Harleston Towles* As Towles worked to complete a genealogy project his senior year of college, he discovered that he and his father were the only members of that side of the family not to make a career in the produce industry. After some post-project research, he stumbled upon the local agriculture scene and developed a deep fascination with the Buy/Eat Local movement.
He hounded Jack Limehouse for months about an internship at the family’s produce company, where Jack finally obliged, but was told to “literally learn the business from the ground up.” He began splitting his time between Limehouse Produce and Rosebank Farms, where he worked as a Lowcountry Local First apprentice under Jack’s cousin Sidi Limehouse and Louise Bennett. While his experiences at both well-established institutions have lent him a wealth of knowledge on all things produce, his love for the outdoors has found him on the farm full-time since August of 2012.

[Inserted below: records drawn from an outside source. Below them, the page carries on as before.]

Relaxed structures from a DFT study of CH3NCH adsorbed on Cu(111)

They can include metastable forms and reference structures, such as a clean host or a free molecule. Learned potentials proposed many of the starting structures, and made any amorphous part.

A slab (C2Cu64H4N), relaxed in rev-vdW-DF2 with the first 32 atoms held:
71
Lattice="10.2041 0 0 -5.102 8.837 0 0 0 22.5" pbc="T T F"
Cu 1.276 0.736 6
Cu 3.826 0.736 6
Cu 6.378 0.736 6
Cu 8.929 0.736 6
Cu 0 2.946 6
Cu 2.551 2.946 6
Cu 5.102 2.946 6
Cu 7.653 2.946 6
Cu -1.276 5.155 6
Cu 1.275 5.155 6
Cu 3.826 5.155 6
Cu 6.378 5.155 6
Cu -2.551 7.364 6
Cu 0 7.364 6
Cu 2.551 7.364 6
Cu 5.102 7.364 6
Cu 0 0 8.083
Cu 2.551 0 8.083
Cu 5.102 0 8.083
Cu 7.653 0 8.083
Cu -1.276 2.209 8.083
Cu 1.275 2.209 8.083
Cu 3.826 2.209 8.083
Cu 6.378 2.209 8.083
Cu -2.551 4.418 8.083
Cu 0 4.418 8.083
Cu 2.551 4.418 8.083
Cu 5.102 4.418 8.083
Cu -3.827 6.628 8.083
Cu -1.276 6.628 8.083
Cu 1.276 6.628 8.083
Cu 3.826 6.628 8.083
Cu -0.037 1.486 10.143
Cu 5.077 1.494 10.148
Cu -1.307 3.696 10.134
Cu 1.248 3.703 10.144
Cu 3.802 3.703 10.146
Cu 2.514 5.915 10.136
Cu -3.861 8.113 10.139
Cu -1.302 8.118 10.143
Cu 1.24 8.117 10.139
Cu 3.783 8.115 10.131
Cu 2.522 1.491 10.15
Cu 7.617 1.511 10.169
Cu 6.364 3.715 10.194
Cu -2.585 5.891 10.182
Cu -0.052 5.898 10.171
Cu 5.087 5.899 10.175
Cu 6.335 0.746 12.203
Cu 8.897 0.733 12.198
Cu 1.245 0.758 12.215
Cu 3.795 0.759 12.217
Cu 0.013 2.944 12.183
Cu 2.523 2.965 12.218
Cu 5.05 2.952 12.187
Cu 1.24 5.176 12.212
Cu 3.742 5.18 12.198
Cu -2.583 7.428 12.17
Cu -0.045 7.378 12.206
Cu 2.496 7.387 12.211
Cu 5.033 7.429 12.193
Cu 7.679 2.914 12.274
Cu -1.28 5.132 12.26
Cu 6.239 5.265 12.306
C -2.257 3.998 13.907
N 7.046 4.927 14.081
H -1.676 3.689 14.798
H -3.214 6.653 15.261
C 6.812 5.571 15.364
H 5.756 5.436 15.644
H -2.737 5.155 16.146

A slab (C2Cu64H4N), relaxed in rev-vdW-DF2 with the first 32 atoms held:
71
Lattice="10.2041 0 0 -5.102 8.837 0 0 0 22.5" pbc="T T F"
Cu 1.276 0.736 6
Cu 3.826 0.736 6
Cu 6.378 0.736 6
Cu 8.929 0.736 6
Cu 0 2.946 6
Cu 2.551 2.946 6
Cu 5.102 2.946 6
Cu 7.653 2.946 6
Cu -1.276 5.155 6
Cu 1.275 5.155 6
Cu 3.826 5.155 6
Cu 6.378 5.155 6
Cu -2.551 7.364 6
Cu 0 7.364 6
Cu 2.551 7.364 6
Cu 5.102 7.364 6
Cu 0 0 8.083
Cu 2.551 0 8.083
Cu 5.102 0 8.083
Cu 7.653 0 8.083
Cu -1.276 2.209 8.083
Cu 1.275 2.209 8.083
Cu 3.826 2.209 8.083
Cu 6.378 2.209 8.083
Cu -2.551 4.418 8.083
Cu 0 4.418 8.083
Cu 2.551 4.418 8.083
Cu 5.102 4.418 8.083
Cu -3.827 6.628 8.083
Cu -1.276 6.628 8.083
Cu 1.276 6.628 8.083
Cu 3.826 6.628 8.083
Cu -0.033 1.488 10.149
Cu 2.526 1.49 10.149
Cu 7.618 1.491 10.144
Cu -1.311 3.701 10.145
Cu 1.242 3.699 10.145
Cu 3.798 3.699 10.139
Cu -0.024 5.912 10.138
Cu -3.851 8.116 10.14
Cu -1.296 8.114 10.132
Cu 1.247 8.117 10.142
Cu 3.793 8.116 10.139
Cu 5.068 1.507 10.169
Cu 6.331 3.713 10.187
Cu -2.597 5.902 10.171
Cu 2.54 5.896 10.171
Cu 5.074 5.893 10.178
Cu 3.778 0.728 12.2
Cu 6.344 0.75 12.206
Cu 1.229 0.761 12.215
Cu 8.882 0.758 12.218
Cu 2.464 2.944 12.19
Cu -0.046 2.965 12.215
Cu 7.633 2.951 12.186
Cu -1.269 5.18 12.197
Cu 1.235 5.177 12.217
Cu -2.561 7.427 12.194
Cu -0.023 7.386 12.21
Cu 2.519 7.379 12.207
Cu 5.063 7.432 12.169
Cu 4.993 2.912 12.27
Cu 3.762 5.138 12.267
Cu 6.437 5.263 12.29
C 4.752 3.984 13.913
N 5.643 4.921 14.07
H 4.186 3.67 14.813
H 5.711 6.655 15.238
C 5.898 5.575 15.343
H 6.96 5.448 15.604
H 5.26 5.159 16.14

A slab (C2Cu64H4N), relaxed in rev-vdW-DF2 with the first 32 atoms held:
71
Lattice="10.2041 0 0 -5.102 8.837 0 0 0 22.5" pbc="T T F"
Cu 1.276 0.736 6
Cu 3.826 0.736 6
Cu 6.378 0.736 6
Cu 8.929 0.736 6
Cu 0 2.946 6
Cu 2.551 2.946 6
Cu 5.102 2.946 6
Cu 7.653 2.946 6
Cu -1.276 5.155 6
Cu 1.275 5.155 6
Cu 3.826 5.155 6
Cu 6.378 5.155 6
Cu -2.551 7.364 6
Cu 0 7.364 6
Cu 2.551 7.364 6
Cu 5.102 7.364 6
Cu 0 0 8.083
Cu 2.551 0 8.083
Cu 5.102 0 8.083
Cu 7.653 0 8.083
Cu -1.276 2.209 8.083
Cu 1.275 2.209 8.083
Cu 3.826 2.209 8.083
Cu 6.378 2.209 8.083
Cu -2.551 4.418 8.083
Cu 0 4.418 8.083
Cu 2.551 4.418 8.083
Cu 5.102 4.418 8.083
Cu -3.827 6.628 8.083
Cu -1.276 6.628 8.083
Cu 1.276 6.628 8.083
Cu 3.826 6.628 8.083
Cu -0.035 1.491 10.144
Cu 2.517 1.488 10.149
Cu 5.077 1.49 10.149
Cu 1.24 3.701 10.145
Cu 3.793 3.699 10.145
Cu 6.348 3.698 10.138
Cu 2.527 5.912 10.138
Cu -3.86 8.116 10.14
Cu -1.3 8.116 10.14
Cu 1.255 8.114 10.132
Cu 3.798 8.118 10.142
Cu 7.619 1.507 10.169
Cu -1.323 3.713 10.187
Cu -2.579 5.893 10.178
Cu -0.047 5.902 10.171
Cu 5.091 5.896 10.171
Cu 6.329 0.729 12.2
Cu 1.229 0.758 12.218
Cu 3.779 0.761 12.215
Cu 8.894 0.751 12.206
Cu 5.013 2.943 12.19
Cu -0.02 2.951 12.186
Cu 2.504 2.965 12.216
Cu 1.282 5.18 12.197
Cu 3.785 5.177 12.216
Cu -2.591 7.432 12.17
Cu -0.011 7.427 12.194
Cu 2.527 7.386 12.21
Cu 5.07 7.379 12.207
Cu 7.542 2.914 12.269
Cu 6.311 5.137 12.267
Cu -1.215 5.263 12.289
C 7.295 3.993 13.911
N -2.007 4.919 14.07
H 6.729 3.678 14.81
H -1.903 6.644 15.249
C -1.738 5.56 15.348
H -0.679 5.409 15.606
H -2.383 5.152 16.143

A slab (C2Cu64H4N), relaxed in rev-vdW-DF2 with the first 32 atoms held:
71
Lattice="10.2041 0 0 -5.102 8.837 0 0 0 22.5" pbc="T T F"
Cu 1.276 0.736 6
Cu 3.826 0.736 6
Cu 6.378 0.736 6
Cu 8.929 0.736 6
Cu 0 2.946 6
Cu 2.551 2.946 6
Cu 5.102 2.946 6
Cu 7.653 2.946 6
Cu -1.276 5.155 6
Cu 1.275 5.155 6
Cu 3.826 5.155 6
Cu 6.378 5.155 6
Cu -2.551 7.364 6
Cu 0 7.364 6
Cu 2.551 7.364 6
Cu 5.102 7.364 6
Cu 0 0 8.083
Cu 2.551 0 8.083
Cu 5.102 0 8.083
Cu 7.653 0 8.083
Cu -1.276 2.209 8.083
Cu 1.275 2.209 8.083
Cu 3.826 2.209 8.083
Cu 6.378 2.209 8.083
Cu -2.551 4.418 8.083
Cu 0 4.418 8.083
Cu 2.551 4.418 8.083
Cu 5.102 4.418 8.083
Cu -3.827 6.628 8.083
Cu -1.276 6.628 8.083
Cu 1.276 6.628 8.083
Cu 3.826 6.628 8.083
Cu -0.033 1.487 10.149
Cu 2.526 1.489 10.149
Cu 7.618 1.491 10.144
Cu -1.311 3.701 10.145
Cu 1.242 3.699 10.145
Cu 3.797 3.698 10.138
Cu -0.024 5.912 10.138
Cu -3.851 8.115 10.14
Cu -1.296 8.114 10.132
Cu 1.247 8.117 10.142
Cu 3.793 8.116 10.14
Cu 5.068 1.507 10.169
Cu 6.331 3.713 10.186
Cu -2.597 5.902 10.171
Cu 2.541 5.895 10.172
Cu 5.074 5.893 10.179
Cu 3.778 0.729 12.2
Cu 1.228 0.76 12.215
Cu 6.343 0.75 12.206
Cu 8.882 0.757 12.218
Cu 2.463 2.943 12.189
Cu -0.046 2.965 12.216
Cu 7.633 2.95 12.186
Cu -1.268 5.18 12.197
Cu 1.235 5.176 12.217
Cu -2.561 7.426 12.194
Cu -0.023 7.386 12.21
Cu 2.519 7.378 12.207
Cu 5.063 7.431 12.17
Cu 4.991 2.913 12.269
Cu 3.761 5.136 12.268
Cu 6.439 5.262 12.29
C 4.745 3.993 13.91
N 5.653 4.913 14.072
H 4.178 3.679 14.809
H 5.768 6.632 15.258
C 5.928 5.546 15.351
H 6.987 5.389 15.608
H 5.282 5.139 16.146

A slab (C2Cu64H4N), relaxed in rev-vdW-DF2 with the first 32 atoms held:
71
Lattice="10.2041 0 0 -5.102 8.837 0 0 0 22.5" pbc="T T F"
Cu 1.276 0.736 6
Cu 3.826 0.736 6
Cu 6.378 0.736 6
Cu 8.929 0.736 6
Cu 0 2.946 6
Cu 2.551 2.946 6
Cu 5.102 2.946 6
Cu 7.653 2.946 6
Cu -1.276 5.155 6
Cu 1.275 5.155 6
Cu 3.826 5.155 6
Cu 6.378 5.155 6
Cu -2.551 7.364 6
Cu 0 7.364 6
Cu 2.551 7.364 6
Cu 5.102 7.364 6
Cu 0 0 8.083
Cu 2.551 0 8.083
Cu 5.102 0 8.083
Cu 7.653 0 8.083
Cu -1.276 2.209 8.083
Cu 1.275 2.209 8.083
Cu 3.826 2.209 8.083
Cu 6.378 2.209 8.083
Cu -2.551 4.418 8.083
Cu 0 4.418 8.083
Cu 2.551 4.418 8.083
Cu 5.102 4.418 8.083
Cu -3.827 6.628 8.083
Cu -1.276 6.628 8.083
Cu 1.276 6.628 8.083
Cu 3.826 6.628 8.083
Cu 2.517 1.488 10.136
Cu 5.074 1.496 10.15
Cu 7.628 1.492 10.147
Cu 3.8 3.702 10.141
Cu 6.354 3.703 10.144
Cu -0.03 5.91 10.136
Cu 5.07 5.907 10.141
Cu -3.863 8.111 10.134
Cu -1.306 8.114 10.145
Cu 1.248 8.12 10.149
Cu 3.798 8.112 10.138
Cu -0.034 1.509 10.172
Cu -1.286 3.707 10.191
Cu 1.229 3.705 10.178
Cu -2.561 5.897 10.167
Cu 2.502 5.901 10.172
Cu 1.259 0.715 12.191
Cu 8.869 0.718 12.197
Cu 3.794 0.763 12.214
Cu 6.339 0.768 12.219
Cu 2.554 2.95 12.167
Cu 5.069 2.975 12.219
Cu 7.593 2.955 12.185
Cu 3.783 5.173 12.205
Cu 6.337 5.178 12.206
Cu -2.607 7.406 12.206
Cu -0.033 7.443 12.191
Cu 2.518 7.392 12.213
Cu 5.059 7.373 12.208
Cu -0.02 2.839 12.299
Cu 1.218 5.237 12.258
Cu -1.321 5.258 12.278
C -0.204 4.964 13.9
N 0.083 3.703 14.072
H -0.163 5.617 14.793
H 1.472 2.708 15.277
C 0.462 3.142 15.359
H -0.229 2.324 15.612
H 0.447 3.909 16.15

As an ardent supporter of land conversation, Towles holds a deep appreciation and attachment for the Lowcountry and the future of Sea Island agriculture. He proclaims, "we've got a long history of agriculture on these islands, all across the Lowcountry, really. The soil here produces some of the finest fruits and vegetables, in the world. We've got to preserve these rural agricultural areas so that future generations can enjoy what's grown here in the Lowcountry"
For spring and summer, Towles will be keeping the majority of his plot under cover-crop, while also allowing his friend and plot neighbor Bo Collins to share-crop a portion of the land. In the meantime, he plans to focus his efforts on launching a mobile farmers market which he hopes will improve farm-to-consumer accessibility throughout the Charleston area and it's impoverished food deserts.
*Denotes a graduate of the LLF Growing New Farmers Apprentice Program.